Given that certain values may be encountered that will not succeed as being non-trivially polygonal, would the exercise only be bounded by m(mod d) and a test of the residue?
Finally, how does this compare as an exercise with say, dividing by primes up to the square root of a whole number?
Edit
In response to the comments received, the question is meant to focus on identifying the non-centred varieties of regular convex polygon of order greater than 2. Whether an arbitrary number is capable of being polygonal in this sense can be determined by application of an elementary "yes/no" square conversion test. This involves a root-finding regime which may be considered expensive, but it is an elementary exercise. What we are asking about, is how repeated application of this routine can be aborted or potentially sped up if we are iterating through candidate possibilities to achieve a first "hit". Moreover, does it become computationally infeasible to pursue repeated deductions from m when d and m are at some particular "distance" from each other to start with?
Edit 10/10/21
The motivation behind asking the main question "How practical is it to test whether a particular number is polygonal?", is that it appears to be an open problem as to how to do this efficiently. We can employ individual tests against any particular arbitrary number to discover if it is n-gonal in a non-trivial way. This is time consuming. If we were able to identify more readily, the potential polygonality characteristics "locked up" as it were, in a certain number, it would essentially provide an instantaneous route to being able to factor a value for which our m above, stands as an index point. It would be helpful to be able to employ a device such as one that says "if this number is not polygonal in this way, it will not (or most probably will not) be polygonal in such and such another way".
It is striking that questions concerning polygonal numbers in general, are somewhat "rare", both here on MSE and Math Overflow. Indeed, there are contributions from well regarded individuals that seem to support the view that beyond triangular, square and pentagonal numbers there is no reason to expect that other plane figurate numbers have much utility beyond being visual peculiarities. It might be a surprise to discover therefore that our inability to wrestle with them expeditiously detracts from an otherwise valuable route in dispelling the notion that factoring is necessarily a hard problem.
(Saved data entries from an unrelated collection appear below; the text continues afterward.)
Relaxed structures: GaAs/In0.1875Al0.8125P on GaAs0.8P0.2(001)

Each layer is strained to the substrate's lattice, and an alloy is one quasirandom cell.

Bulk GaAs, strained in its (001) plane (GaAs), relaxed in r2SCAN+rVV10:
{"group": "I-4m2", "cell": {"a": 3.965, "c": 5.686}, "sites": [["As", "2d", 0, 0.5, 0.75], ["Ga", "2a", 0, 0, 0]]}

Bulk In0.1875Al0.8125P, strained in its (001) plane (In0.1875Al0.8125P), relaxed in r2SCAN+rVV10:
{"group": "Pmm2", "cell": {"a": 7.931, "b": 7.931, "c": 10.93}, "sites": [["Al", "1b", 0, 0.5, 0.0616], ["Al", "1c", 0.5, 0, 0.063], ["Al", "1c", 0.5, 0, 0.5633], ["Al", "1d", 0.5, 0.5, 0.0628], ["Al", "1d", 0.5, 0.5, 0.5626], ["Al", "4i", 0.2556, 0.2518, 0.8149], ["Al", "4i", 0.2559, 0.2521, 0.3102], ["In", "1a", 0, 0, 0.0624], ["In", "1a", 0, 0, 0.5628], ["In", "1b", 0, 0.5, 0.5626], ["P", "2e", 0.2622, 0, 0.6955], ["P", "2e", 0.2637, 0, 0.1932], ["P", "2f", 0.2514, 0.5, 0.1852], ["P", "2f", 0.2637, 0.5, 0.6934], ["P", "2g", 0, 0.25, 0.4213], ["P", "2g", 0, 0.2622, 0.9296], ["P", "2h", 0.5, 0.25, 0.9417], ["P", "2h", 0.5, 0.2513, 0.4394]]}

A superlattice of the two layers (20 Al, 24 As, 24 Ga, 4 In and 24 P atoms), relaxed in r2SCAN:
96
Lattice="7.9309 0 0 0 7.9309 0 0 0 33.4545" pbc="T T T"
Ga 0 0 0.667
Ga 3.965 0 0.664
Ga 0 3.965 0.677
Ga 3.965 3.965 0.703
As 1.983 0 2.096
As 5.948 0 2.096
As 1.976 3.965 2.113
As 5.954 3.965 2.113
Ga 1.98 1.979 3.528
Ga 5.95 1.979 3.528
Ga 1.98 5.952 3.528
Ga 5.95 5.952 3.528
As 0 1.98 4.954
As 3.965 1.982 4.951
As 3.965 5.949 4.951
As 0 5.95 4.954
Ga 0 0 6.378
Ga 3.965 0 6.377
Ga 0 3.965 6.378
Ga 3.965 3.965 6.377
As 1.982 0 7.799
As 5.949 0 7.799
As 1.983 3.965 7.803
As 5.948 3.965 7.803
Ga 1.981 1.98 9.225
Ga 5.95 1.98 9.225
Ga 1.981 5.951 9.225
Ga 5.95 5.951 9.225
As 3.965 1.974 10.644
As 3.965 5.957 10.644
As 0 1.981 10.653
As 0 5.95 10.653
Ga 3.965 3.965 12.047
Ga 0 0 12.083
Ga 3.965 0 12.084
Ga 0 3.965 12.075
As 1.981 0 13.513
As 5.95 0 13.513
As 1.999 3.965 13.478
As 5.932 3.965 13.478
Ga 1.997 1.998 14.921
Ga 5.934 1.998 14.921
Ga 1.997 5.933 14.921
Ga 5.934 5.932 14.921
As 0 2.081 16.314
As 0 5.85 16.314
As 3.965 1.982 16.374
As 3.965 5.949 16.374
In 0 0 17.842
Al 3.965 0 17.808
Al 0 3.965 17.848
Al 3.965 3.965 17.803
P 2.008 3.965 19.169
P 5.923 3.965 19.169
P 2.104 0 19.253
P 5.827 0 19.253
Al 2.036 1.997 20.536
Al 5.895 1.997 20.536
Al 2.036 5.934 20.536
Al 5.895 5.934 20.536
P 0 1.983 21.745
P 0 5.948 21.745
P 3.965 1.994 21.956
P 3.965 5.937 21.956
In 0 0 23.298
Al 3.965 0 23.306
In 0 3.965 23.298
Al 3.965 3.965 23.299
P 2.094 3.965 24.731
P 5.837 3.965 24.731
P 2.082 0 24.752
P 5.849 0 24.752
Al 2.034 1.996 26.059
Al 5.897 1.996 26.059
Al 2.034 5.935 26.059
Al 5.897 5.935 26.059
P 0 2.079 27.299
P 0 5.852 27.299
P 3.965 1.981 27.462
P 3.965 5.95 27.462
In 0 0 28.747
Al 0 3.965 28.735
Al 3.965 0 28.798
Al 3.965 3.965 28.791
P 1.97 3.965 30.107
P 5.961 3.965 30.107
P 2.069 0 30.204
P 5.862 0 30.204
Al 1.992 2.003 31.476
Al 5.939 2.003 31.476
Al 1.992 5.927 31.476
Al 5.939 5.927 31.476
P 0 1.987 32.788
P 3.965 2.005 32.81
P 0 5.944 32.788
P 3.965 5.926 32.81
Relaxed crystal structures

LiMgAlH6 (P321), relaxed in r2SCAN+rVV10:
{"group": "P321", "cell": {"a": 7.934, "c": 4.33}, "sites": [["Li", "3e", 0.2953, 0, 0], ["Mg", "3f", 0.6371, 0, 0.5], ["Al", "1b", 0, 0, 0.5], ["Al", "2d", "1/3", "2/3", 0.003], ["H", "6g", 0.0939, 0.8849, 0.28], ["H", "6g", 0.1267, 0.5451, 0.2295], ["H", "6g", 0.2226, 0.7632, 0.7777]]}

MgAlH5 (C2221), relaxed in r2SCAN+rVV10:
{"group": "C222_1", "cell": {"a": 4.507, "b": 12.932, "c": 4.235}, "sites": [["Mg", "4b", 0, 0.1797, 0.25], ["Al", "4b", 0, 0.4084, 0.25], ["H", "4a", 0.6593, 0, 0], ["H", "8c", 0.1544, 0.305, 0.0283], ["H", "8c", 0.1948, 0.0934, 0.9731]]}

LiMgAlF6 (P321), relaxed in r2SCAN+rVV10:
{"group": "P321", "cell": {"a": 8.27, "c": 4.483}, "sites": [["Li", "3e", 0.2988, 0, 0], ["Mg", "3f", 0.6406, 0, 0.5], ["Al", "1b", 0, 0, 0.5], ["Al", "2d", "1/3", "2/3", 0.0043], ["F", "6g", 0.0962, 0.8861, 0.2788], ["F", "6g", 0.1263, 0.5508, 0.2334], ["F", "6g", 0.2193, 0.7604, 0.7772]]}

CsMgAlF6 (Imma), relaxed in r2SCAN+rVV10:
{"group": "Imma", "cell": {"a": 7.003, "b": 7.155, "c": 9.992}, "sites": [["Cs", "4e", 0, 0.25, 0.6241], ["Mg", "4a", 0, 0, 0], ["Al", "4c", 0.25, 0.25, 0.25], ["F", "4e", 0, 0.25, 0.3029], ["F", "4e", 0, 0.25, 0.9232], ["F", "16j", 0.2033, 0.0724, 0.1285]]}

Relaxed surfaces of Zr2CO (R-3m)

Miller indices refer to the conventional cell with roughly a = 3.3 Å, c = 16.1 Å. A slab's termination, or an adsorbate's site, needn't be the most stable one. Unless it was free, the lattice is the bulk crystal's, which may come from another functional.

A (10-14) slab with H added as an adsorbate (C8HO8Zr16), relaxed in RPBE with the first 16 atoms held:
33
Lattice="6.612 0 0 0 6.6878 0 0 0 22.1908" pbc="T T F"
C 1.653 5.003 6.248
C 4.959 5.003 6.248
O 1.653 1.719 6.311
O 4.959 1.719 6.311
Zr 0 3.486 6.445
Zr 3.306 3.486 6.445
Zr 0 6.597 6.449
Zr 3.306 6.597 6.449
O 0 3.319 8.6
O 3.306 3.319 8.6
Zr 1.653 5.094 8.64
Zr 4.959 5.094 8.64
Zr 1.653 1.549 8.733
Zr 4.959 1.549 8.733
C 0 6.682 8.679
C 3.306 6.682 8.679
Zr 0.01 0.077 10.965
Zr 3.296 0.077 10.965
C 1.653 1.642 11.023
C 4.959 1.647 11.014
Zr 0.017 3.234 11.05
Zr 3.289 3.234 11.05
O 1.653 5.007 11.108
O 4.959 4.996 11.131
Zr 4.959 1.688 13.22
Zr 1.653 1.687 13.258
Zr 4.959 4.81 13.284
O 3.348 6.586 13.276
O 6.57 6.586 13.276
C 3.307 3.291 13.422
C 6.611 3.291 13.422
Zr 1.653 4.836 13.506
H 1.653 5.439 15.34

Relaxed structures: InAl3N4

In InAl3N4, one In atom in 4 was replaced by Sc or Er. All runs used one cell of 32 atoms, in which the atoms and the lattice relaxed.

Sc substituting for In in InAl3N4 (Pm), 1 in 4, relaxed in PBE (VASP):
32
Lattice="-5.189 0 5.6225 5.2215 0 5.6527 -5.2052 6.425 -0.0151" pbc="T T T"
N -4.502 4.864 0.763
Sc 0.053 0 1.894
N -2.179 3.216 1.884
Al -2.572 0 3.773
Al 2.596 0 3.812
Al -2.595 3.215 3.791
N 0.681 0 3.893
N -4.513 3.212 3.907
N 0.692 3.213 3.922
Al -5.181 1.6 4.682
N -1.919 1.608 4.687
Al 0.026 1.601 4.702
N -7.124 4.817 4.672
Al -5.179 4.824 4.687
N -1.918 4.821 4.681
Al 0.025 4.825 4.697
N -4.486 1.561 6.401
N 0.745 1.613 6.41
N -4.461 4.812 6.395
Al -2.614 1.608 6.52
Al 2.617 1.595 6.548
Al -7.819 4.817 6.505
Al -2.588 4.83 6.533
N -2.184 0 7.523
In 0 0 7.535
N 3.137 0 7.532
In -5.193 3.198 7.523
N -2.163 3.209 7.522
In 0.012 3.226 7.538
Al -2.578 3.21 9.429
N 0.724 0 9.543
N -1.902 1.604 10.319

Relaxed structures: Na3Sb

In Na3Sb, every Sb atom was replaced by As or Bi. Each began in the structure of Na3Sb, and the atoms and the lattice relaxed within its symmetry.

Na3Sb (P63/mmc), relaxed in PBEsol+D4:
{"group": "P6_3/mmc", "cell": {"a": 5.288, "c": 9.398}, "sites": [["Na", "2b", 0, 0, 0.25], ["Na", "4f", "1/3", "2/3", 0.5827], ["Sb", "2c", "1/3", "2/3", 0.25]]}

Na3As (P63/mmc), relaxed in PBEsol+D4:
{"group": "P6_3/mmc", "cell": {"a": 5.02, "c": 8.936}, "sites": [["As", "2c", "1/3", "2/3", 0.25], ["Na", "2b", 0, 0, 0.25], ["Na", "4f", "1/3", "2/3", 0.5803]]}

Na3As (P63/mmc), relaxed in r2SCAN:
{"group": "P6_3/mmc", "cell": {"a": 5.04, "c": 8.977}, "sites": [["As", "2c", "1/3", "2/3", 0.25], ["Na", "2b", 0, 0, 0.25], ["Na", "4f", "1/3", "2/3", 0.5809]]}

Na3Bi (P63/mmc), relaxed in PBEsol+D4:
{"group": "P6_3/mmc", "cell": {"a": 5.389, "c": 9.583}, "sites": [["Bi", "2c", "1/3", "2/3", 0.25], ["Na", "2b", 0, 0, 0.25], ["Na", "4f", "1/3", "2/3", 0.5827]]}

Na3As (P63/mmc), held on the lattice of Na3Sb, relaxed in PBEsol+D4:
{"group": "P6_3/mmc", "cell": {"a": 5.288, "c": 9.398}, "sites": [["As", "2c", "1/3", "2/3", 0.25], ["Na", "2b", 0, 0, 0.25], ["Na", "4f", "1/3", "2/3", 0.5778]]}

Na3As (P63/mmc), held on the lattice of Na3Sb, relaxed in r2SCAN:
{"group": "P6_3/mmc", "cell": {"a": 5.328, "c": 9.481}, "sites": [["As", "2c", "1/3", "2/3", 0.25], ["Na", "2b", 0, 0, 0.25], ["Na", "4f", "1/3", "2/3", 0.5782]]}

Any help, comments or advice received in relation to this question will serve a useful purpose, even if the state of current knowledge and opinion is that it continues to be impractical to identify the polygonality traits of a certain number without exercising undue labour.
Edit 11/10/21
When evaluating the processes involved that determine the degree to which it is practical to repeatedly test a value for polygonality, it might be instructive to consider an illustration of what is alluded to in the notion of "distance" above. A nice example would be:
m = 340549
d = 367
Eventually, repeated subtraction would reveal the value 280728.
This is a 328-gonal number.
It will allow us to factor the semi-prime 115 973 281 219 without using division, which is to say that the factors
2089 and 55516171
are instantly available by elementary algebra.
Let us attempt to find a polygonal representation for $14$ using the formulas in Wikipedia.
The formulas may be summarized by the expression
$2N =2r+kr(r-1)$
where $k+2$ is the number of sides in the polygon and $r$ is the order of the polygonal representation. Order $2$ means the polygon has as many sides as the value of the number, which is the trivial representation.
For $14$ this gives
$2r+kr(r-1)=28$
$kr^2+(2-k)r-28=0$
Setting $k$ to a positive integer we require this equation to have rational roots for $r$, and so the discriminant
$(2-k)^2+112k=k^2+108k+4$
is to be a perfect square.
Complete te square in the quadratic expression $k^2+108k+4$ to get
$(k+54)^2-2912=m^2$
and so $2912$ must be rendered as a difference between two squares. We apply various factorization of $2912=2^5×7×13$ to get candidate differences. We go in order from factors that are close together to those that are farther apart.
$56×52 \implies 54^2-2^2, k+2=54-4+2=2$, no good.
$91×32 \implies$ no solution, factors must have the same parity to get a difference of integer squares
$104×28 \implies 66^2-38^2, k+2=66-54+2=14$, number of sides matches the given number, so the positive root for $r$ is $2$ and this is the trivial solution.
Factors farther apart than those giving the trivial solution would give polygons with more sides than the value of the number, a contradiction; therefore $14$ has only the trivial representation.
For a general value of $N$ the required value for the difference of squares would br $16N(N-1)$. A nontrivial solution then requires that this product have an even factor strictly between $2N$ and $4(N-1)$ with the complementary factor also even. Here for $N=14$ there were no such factors of $2912$ between $28$ and $52$.